Quantifying the internal variability in multi-decadal trends of spring surface air temperature over mid-to-high latitudes of Eurasia

Abstract

This study investigates the influences of internal climate variability (ICV) on Eurasian spring (March–May) surface air temperature (SAT) trends based on a 30-member ensemble of the Community Earth System Model version 1 (CESM1) from 1979 to 2014. The SAT trends over the mid-high latitude Eurasia vary considerably among individual simulations, indicating a large impact of ICV on SAT trends at regional scales. The leading pattern of internally generated SAT trend variability over Eurasia among the 30 SAT trends displays same sign distribution over the mid-high latitudes of Eurasia. This pattern is associated with the Northern Hemisphere annular mode (NAM) that accounts for about 1/3 of total variance of the spring sea level pressure (SLP) trends.

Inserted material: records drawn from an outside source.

Ca₂Au₃Si (space group R3̄m) by DFT (PBEsol) -> D(E) averaged from about 0.2 eV below to about 0.2 eV above EF 0.373 states/eV per atom, Hill-averaged shear modulus GH 37.71 GPa, Young's modulus (Voigt–Reuss–Hill average) 99.73 GPa, C11 147.2 GPa, C12 68.15 GPa, C13 65.02 GPa
ζ′-Au₅Sn, external pressure of 20 GPa by r2SCAN+rVV10 -> D(E) averaged from about 0.2 eV below to about 0.2 eV above EF 0.233 states/eV per atom
PtSi (platinum silicide) (space group Pm3̄m) by rev-vdW-DF2 -> D(E) averaged from about 0.2 eV below to about 0.2 eV above EF 0.348 states/eV per atom, average Fermi velocity 9.804 10⁵ m/s
TaPd₂ (space group I4/mmm) by DFT (PBEsol) -> D(E) averaged from about 0.2 eV below to about 0.2 eV above EF 0.511 states/eV per atom, average Fermi velocity 4.081 10⁵ m/s, C11 259.0 GPa, C12 259.3 GPa, C13 164.4 GPa, C33 391.5 GPa
Hf₂TaMoC₄ (space group I4/mmm) by DFT (PBEsol) -> D(E) averaged from about 0.2 eV below to about 0.2 eV above EF 0.305 states/eV per atom, Hill-averaged shear modulus GH 210.5 GPa, Young's modulus (Voigt–Reuss–Hill average) 510.6 GPa, C11 649.8 GPa, C12 130.0 GPa, C13 113.9 GPa
TiCu (space group Pmma) by r2SCAN meta-GGA (remark: doubtful: it relaxed to a cell whose proportions differ from the given one's by over 8%) -> D(E) averaged from about 0.2 eV below to about 0.2 eV above EF 0.719 states/eV per atom, average Fermi velocity 2.935 10⁵ m/s, spin polarisation near the Fermi level 20.98 %, maximum local spin moment 0.647 Bohr magnetons
NbSi₄GeC₄ (space group Cm) by r2SCAN+SOC -> D(E) averaged from about 0.2 eV below to about 0.2 eV above EF 0.256 states/eV per atom
Fe₃CuNi₂Ge₂ (space group Fmmm) by DFT-LDA -> D(E) averaged from about 0.2 eV below to about 0.2 eV above EF 0.750 states/eV per atom, spin polarisation near the Fermi level -60.63 %, maximum local spin moment 1.961 Bohr magnetons
Ag₂CuSiTe₄ (space group I4̄2m) by DFT (PBEsol) -> D(E) averaged from about 0.2 eV below to about 0.2 eV above EF 0.471 states/eV per atom
Ta₃Mo (space group P4/nmm) by r2SCAN meta-GGA -> D(E) averaged from about 0.2 eV below to about 0.2 eV above EF 1.099 states/eV per atom
Ti₃ZnGa₃Ge₂ (space group P6̄2m) by DFT-LDA -> D(E) averaged from about 0.2 eV below to about 0.2 eV above EF 0.601 states/eV per atom
MoSiN₂ (space group P3m1), constrained to the MoAlN₂ lattice by OFR2 -> D(E) averaged from about 0.2 eV below to about 0.2 eV above EF 0.176 states/eV per atom, average Fermi velocity 1.294 10⁵ m/s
DFT results

[PBEsol+DMFT] Fe2NbZrP2 [Pmn21]: largest local d moment surviving at long times in the paramagnet = 0.228 Bohr magnetons, instantaneous d-shell moment (maximum over sites) = 1.713 Bohr magnetons, mass enhancement factor = 1.297
[PBEsol+DMFT] CrIn2TeO8 [Cmmm]: largest local d moment surviving at long times in the paramagnet = 2.049 Bohr magnetons, instantaneous d-shell moment (maximum over sites) = 2.376 Bohr magnetons
[PBEsol+DMFT] AuPdTaMg [P4mm]: largest local d moment surviving at long times in the paramagnet = 0.020 Bohr magnetons, instantaneous d-shell moment (maximum over sites) = 0.684 Bohr magnetons, mass enhancement factor = 1.005
[PBEsol+DMFT] InZn2FeN [P4/mmm] (remark: not the ground state): largest local d moment surviving at long times in the paramagnet = 1.158 Bohr magnetons, instantaneous d-shell moment (maximum over sites) = 2.106 Bohr magnetons, mass enhancement factor = 2.160
[PBEsol+DMFT] MnCsSb [P4/nmm], same cell size and shape as RbMnSb: largest local d moment surviving at long times in the paramagnet = 4.660 Bohr magnetons, instantaneous d-shell moment (maximum over sites) = 4.698 Bohr magnetons
[PBEsol+DMFT] NiPdMn4 [Amm2]: largest local d moment surviving at long times in the paramagnet = 0.895 Bohr magnetons, instantaneous d-shell moment (maximum over sites) = 2.296 Bohr magnetons, mass enhancement factor = 1.774
[PBEsol+DMFT] Al4NiCoO8 [F-43m] (remark: not the ground state): largest local d moment surviving at long times in the paramagnet = 2.859 Bohr magnetons, instantaneous d-shell moment (maximum over sites) = 2.882 Bohr magnetons
[PBEsol+DMFT] FeSi2 [Fm-3m]: largest local d moment surviving at long times in the paramagnet = 0.305 Bohr magnetons, instantaneous d-shell moment (maximum over sites) = 1.602 Bohr magnetons, mass enhancement factor = 1.340
[PBEsol+DMFT] Tl4Fe3Mn2 [P-3m1], under 12 GPa: largest local d moment surviving at long times in the paramagnet = 3.260 Bohr magnetons, instantaneous d-shell moment (maximum over sites) = 3.449 Bohr magnetons
[PBEsol+DMFT] BiFeCu [P4/nmm], +1.6% [001] uniaxial strain, lateral dimensions fixed: largest local d moment surviving at long times in the paramagnet = 2.036 Bohr magnetons, instantaneous d-shell moment (maximum over sites) = 2.438 Bohr magnetons
[PBEsol+DMFT] orthorhombic palladium monosilicide, under 3 GPa: largest local d moment surviving at long times in the paramagnet = 0.000 Bohr magnetons, instantaneous d-shell moment (maximum over sites) = 0.779 Bohr magnetons, mass enhancement factor = 1.012
[PBEsol+DMFT] CoLa2Ba [R-3m]: largest local d moment surviving at long times in the paramagnet = 0.032 Bohr magnetons, instantaneous d-shell moment (maximum over sites) = 1.378 Bohr magnetons, mass enhancement factor = 1.035
[PBEsol+DMFT] manganese disulfide [P63mc], -3.6% equibiaxial strain in (0001), other strain components zero: largest local d moment surviving at long times in the paramagnet = 2.599 Bohr magnetons, instantaneous d-shell moment (maximum over sites) = 2.947 Bohr magnetons
[PBEsol+DMFT] Cu2SrO3 [Pmmn], under 20 GPa: largest local d moment surviving at long times in the paramagnet = 0.763 Bohr magnetons, instantaneous d-shell moment (maximum over sites) = 0.909 Bohr magnetons
[PBEsol+DMFT] Pt4Ni3Fe [I4/mmm]: largest local d moment surviving at long times in the paramagnet = 2.772 Bohr magnetons, instantaneous d-shell moment (maximum over sites) = 2.962 Bohr magnetons
[PBEsol+DMFT] D022 niobium trialuminide [I4/mmm], under +2.25% shear between [100] and [001]: largest local d moment surviving at long times in the paramagnet = 0.058 Bohr magnetons, instantaneous d-shell moment (maximum over sites) = 1.699 Bohr magnetons, mass enhancement factor = 1.084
tetragonal Li2SrTaNbO7 (No. 107), 1 + 1 superlattice
functional: DFT (LDA)
remark: doubtful: it includes the strain energy of another functional's geometry
E_f: -3.08 eV atom⁻¹

In4P2SbAs (Pmm2), 2 + 2 superlattice
functional: PET-MAD-S 1.6 (machine-learned potential)
E_f: -0.31 eV atom⁻¹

Simulation summary

r2SCAN predicts that C at the Σ11 (332)[1-10] symmetric tilt grain boundary of fcc Cu (one impurity atom per 1.20 nm²) (remark: not checked against measurements) has a FS segregation energy with the solute in its most stable site on either fracture surface, interstitial site in bulk Cu as zero (negative = bound) of -0.60 eV.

We ran LDA (VASP, on a learned potential's structure) on a Σ5(310) grain boundary in Cu with C in hole 1 and C in hole 3 and found that its segregation energy per point defect is -0.538 eV and its grain boundary energy (GBE) is 0.179 J m⁻². We ran r2SCAN (VASP, relaxed) on sample 2 of the contact of amorphous Ti0.62Si0.38 on silicon with Si replaced by Sb at plane 3, site 1 (4 Si neighbours) and found that its ΔE_seg (bulk reference) is -0.443 eV, its electron injection barrier shift is -0.420 eV and its dopant-induced volume change is 6.31 Å3. When the S dopant occupying Si site 3 in plane 1 of an amorphous Ti0.50Si0.50 contact to Si (6 Ti and 2 Si nearest neighbors, sample 11) is calculated with r2SCAN, the dopant-induced volume change is 4.49 Å3, the residual energy E_res after removing the dopant is 1.20 eV and the magnitude of the residual volume change after removing the dopant is 0.14 Å3. We ran r2SCAN (our DFT code, on a learned potential's structure, mesh ang: 32) on a (10-15) grain boundary in Ru with C in hole 1 and O in hole 2 and C for its tight atom and found that its segregation energy per point defect is -1.41 eV and its grain boundary energy (GBE) is -0.0935 J m⁻². When Si hopping along Si⁰-Sn(for Si³⁺)-O at a Si(110)/SiO2 interface, model D (entry 7: Si-Si 2.23 Å, Si-O-Si 127°) is calculated with r2SCAN (CP2K, relaxed), the reaction energy of the hop is 1.72 eV and the diffusion barrier is 2.51 eV. When Se for Si in plane 2 (site 2, with 2 Ge and 2 Si as neighbours) at a contact of amorphous Ti0.50(Si,Ge)0.50 on Si0.5Ge0.5, wide sample 7 is calculated with r2SCAN (VASP, relaxed), the ΔE_seg (bulk reference) is -1.65 eV, the electron injection barrier shift is -0.196 eV and the dopant-induced volume change is 7.86 Å3. When the S-doped Mo Σ3(111) GB (substitution at the compact site) is calculated with LDA (SIESTA, on a learned potential's structure, single-ζ), the grain boundary specific resistivity is 1.166 fΩ m². When O hopping along Pb(for Si⁰)-Si²⁺-CH2(for O) at a Si(111)/SiO2 interface, model C (entry 44: Si-Si 2.29 Å, Si-O-Si 139°) is calculated with PET-MAD (a learned potential), the reaction energy of the hop is -0.216 eV and the diffusion barrier is 1.99 eV. When a Σ3(112) grain boundary in W with H at interstitial site 3 is calculated with PET-MAD (a learned potential), the segregation energy per point defect is -0.594 eV, the grain boundary energy (GBE) is -0.0428 J m⁻² and the excess volume ΔV/A is 0.179 Å. When the insertion of GeH2 into H3C-SiH3 is calculated with CCSD(T) at the basis limit, the insertion barrier height is 73.87 kJ mol⁻¹, the reaction energy ΔE is -148.74 kJ mol⁻¹ and the singlet-triplet energy difference of the attacking reactant is 112.28 kJ mol⁻¹. We ran BEEF-vdW (VASP) on chemisorbed oxygen on Ti(0001) and found that its energy of adsorption of oxygen at 1/4 ML surface coverage is -5.74 eV, its differential adsorption energy of oxygen on going from 1/4 to 1/2 monolayer is -5.46 eV, its ΔΦ at 1/4 ML is -0.04 eV and its vertical vibrational frequency of oxygen at a coverage of 1/4 monolayer is 452 cm^-1. When the Sn_Si defect with 3 Ge and 1 Si in its coordination shell at site 1 in plane 2 of the Si0.5Ge0.5/a-Ti0.50(Si,Ge)0.50 junction (wide sample 1) is calculated with r2SCAN (VASP, relaxed), the ΔE_seg (bulk reference) is -0.0915 eV, the electron injection barrier shift is -0.0209 eV and the dopant-induced volume change is 6.61 Å3. When chemisorbed oxygen on Pt(111) is calculated with BEEF-vdW (VASP), the energy of adsorption of oxygen at 1/4 ML surface coverage is -1.00 eV and the ΔΦ at 1/4 ML is 0.22 eV. We ran PET-MAD (a learned potential) on oxygen adsorbed on a single atomic layer of calcium on lead (111) subjected to +6% strain and found that its energy of adsorption of oxygen at 1/4 ML surface coverage is -6.57 eV, its differential adsorption energy of oxygen on going from 1/4 to 1/2 monolayer is -6.12 eV, its incremental adsorption energy of O from 1/2 to 1 ML coverage is -5.36 eV and its vertical vibrational frequency of oxygen at a coverage of 1/4 monolayer is 267 cm^-1. When B migration along the Si⁰-Si¹⁺-O path at the Si(001)/SiO2 interface (model A, entry 29: Si-Si bond length 2.37 Å, Si-O-Si bond angle 141°) under -1.2% strain is calculated with HSE06, the formation energy with the atom's chemical potential taken in crystalline Si is 2.69 eV, the reaction energy of the hop is -0.839 eV and the diffusion barrier is 0.253 eV. When Ge migration along O-Si⁴⁺-O at the Si(110)/SiO2 interface under -0.1% strain (model A, around site 36, Si-O-Si angles 150° and 139°) is calculated with PET-MAD (a learned potential), the formation energy with the atom's chemical potential taken in crystalline Si is 3.33 eV and the diffusion barrier is 1.00 eV. We ran HSE06+SOC on Al for Si in plane 2 (site 1, with 4 Si as neighbours) at a contact of amorphous Ti0.50Si0.50 on Si, sample 14 and found that its ΔE_seg (bulk reference) is -1.18 eV and its electron injection barrier shift is 0.202 eV. We ran LDA (SIESTA, unrelaxed, minimal basis) on a Σ7(123) grain boundary in Mo with vacancies at both the loose and tight sites and found that its grain boundary specific resistivity is 0.816 fΩ m². When a Σ5(310) tungsten grain boundary with boron occupying interstitial position 1 is calculated with r2SCAN (our DFT code, on a learned potential's structure, coarse mesh), the segregation energy per point defect is -4.54 eV and the grain boundary energy (GBE) is -2.15 J m⁻². We ran r2SCAN on the Cu Σ3(110) twist GB with substitutional S at the open site and found that its segregation energy per point defect is -0.614 eV, its grain boundary energy (GBE) is 0.459 J m⁻², its excess volume ΔV/A is 0.896 Å and its grain boundary specific resistivity is 0.6628 fΩ m². We ran PET-MAD (a learned potential) on a Σ27(115) CSL boundary in iridium with S substituted for the loosely packed Ir atom and found that its segregation energy per point defect is -1.93 eV and its excess volume ΔV/A is 0.817 Å. We ran a tunnelling model on r2SCAN (VASP, relaxed) on Se for Si in plane 2 (site 1, with 4 Si as neighbours) at a contact of amorphous Ti0.50Si0.50 on Si, sample 23 and found that its log₁₀ of the contact resistance-area product in Ω·cm² is -9.41. When substitutional Sb on Si site 1 (3 Ge and 1 Si neighbors) in layer 4 of the a-Ti0.50(Si,Ge)0.50/Si0.5Ge0.5 interface (sample 9) is calculated with a tunnelling model on r2SCAN (VASP, relaxed, spin orbit: False), the log₁₀ of the contact resistance-area product in Ω·cm² is -9.52. We ran r2SCAN (VASP, relaxed, force limit: 0.01) on B for Ge in plane 2 (site 2, with 4 Ge as neighbours) at a contact of amorphous Ti0.50Ge0.50 on Ge, sample 1 and found that its ΔE_seg (bulk reference) is 0.213 eV, its electron injection barrier shift is 0.214 eV and its dopant-induced volume change is -17.3 Å3. When O on Nb(110) under +0.8% strain is calculated with the mean of r2SCAN and BEEF-vdW, the energy of adsorption of oxygen at 1/4 ML surface coverage is -4.84 eV, the differential adsorption energy of oxygen on going from 1/4 to 1/2 monolayer is -4.61 eV, the incremental adsorption energy of O from 1/2 to 1 ML coverage is -3.92 eV, the ΔΦ at 1/4 ML is -0.10 eV, the vertical vibrational frequency of oxygen at a coverage of 1/4 monolayer is 468 cm^-1 and the energy cost of switching the first and second atomic layers with O on the surface is 0.00 eV/atom. We ran PET-MAD (a learned potential) on a Σ13(510) grain boundary in Mo with C in hole 2 and C in hole 3 and C for its tight atom and found that its segregation energy per point defect is -1.55 eV, its grain boundary energy (GBE) is -1.25 J m⁻² and its excess volume ΔV/A is 0.699 Å. We ran PET-MAD (a learned potential) on a Σ5(210) grain boundary in Ir with H in hole 2 and found that its segregation energy per point defect is -0.773 eV and its excess volume ΔV/A is 0.462 Å. When the CCl(SH) insertion step at the H3C–GeH3 bond is calculated with r2SCAN (PySCF, basis: jun-cc-pV(Q+d)Z), the insertion barrier height is 81.82 kJ mol⁻¹, the reaction energy ΔE is -236.01 kJ mol⁻¹ and the singlet-triplet energy difference of the attacking reactant is 62.14 kJ mol⁻¹. When a Σ11(113) grain boundary in Cu with C in hole 1 and C for its roomy atom and S for its tight atom, in a 3-fold cell is calculated with r2SCAN, the segregation energy per point defect is -0.748 eV, the grain boundary energy (GBE) is -0.775 J m⁻², the excess volume ΔV/A is 1.09 Å and the grain boundary specific resistivity is 1.048 fΩ m². We ran PET-MAD (a learned potential) on the interfacial Si hop via Si⁰-Si³⁺-O in +3.7%-strained Si(001)/SiO2 (model A, entry #1, 2.39 Å Si-Si bond, 118° Si-O-Si angle) and found that its reaction energy of the hop is 1.63 eV and its diffusion barrier is 1.73 eV. We ran PET-MAD (a learned potential) on oxygen on a monolayer of Ag on Rh(111) at +0.7% strain and found that its energy of adsorption of oxygen at 1/4 ML surface coverage is -1.05 eV, its differential adsorption energy of oxygen on going from 1/4 to 1/2 monolayer is 0.328 eV, its incremental adsorption energy of O from 1/2 to 1 ML coverage is 1.49 eV and its vertical vibrational frequency of oxygen at a coverage of 1/4 monolayer is 435 cm^-1. When H hop via O–Si⁴⁺–O in a-SiO2 (model A, site 40, θ(Si–O–Si) = 128°, 128°, q = +1) is calculated with HSE06, the defect formation energy E_form (atom referenced to its energy in c-Si, reference host in the same charge state) is -5.29 eV, the reaction energy of the hop is 0.566 eV and the diffusion barrier is 1.91 eV.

The second pattern of internally generated SAT trend variability features a dipole structure, accompanied by prominent circulation changes over the North Atlantic and Europe. Internal dynamics account for approximately 40–70% of the observed warming over the central Eurasia and the Russian Far East. A dynamical adjustment methodology is employed to remove the effects of internal atmospheric circulation variability. Dynamical adjustment greatly reduces the spread of SAT trends within the ensemble and brings both the simulated and observed trends closer to the ensemble mean. Changes in the Barents–Kara Sea ice and Eurasian snow cover contribute to the remaining spread in SAT trends over the north coast of Russia and in the region north of the Caspian Sea, respectively. Both dynamics and thermodynamics contribute to the Barents–Kara Sea ice and Eurasian snow cover trends.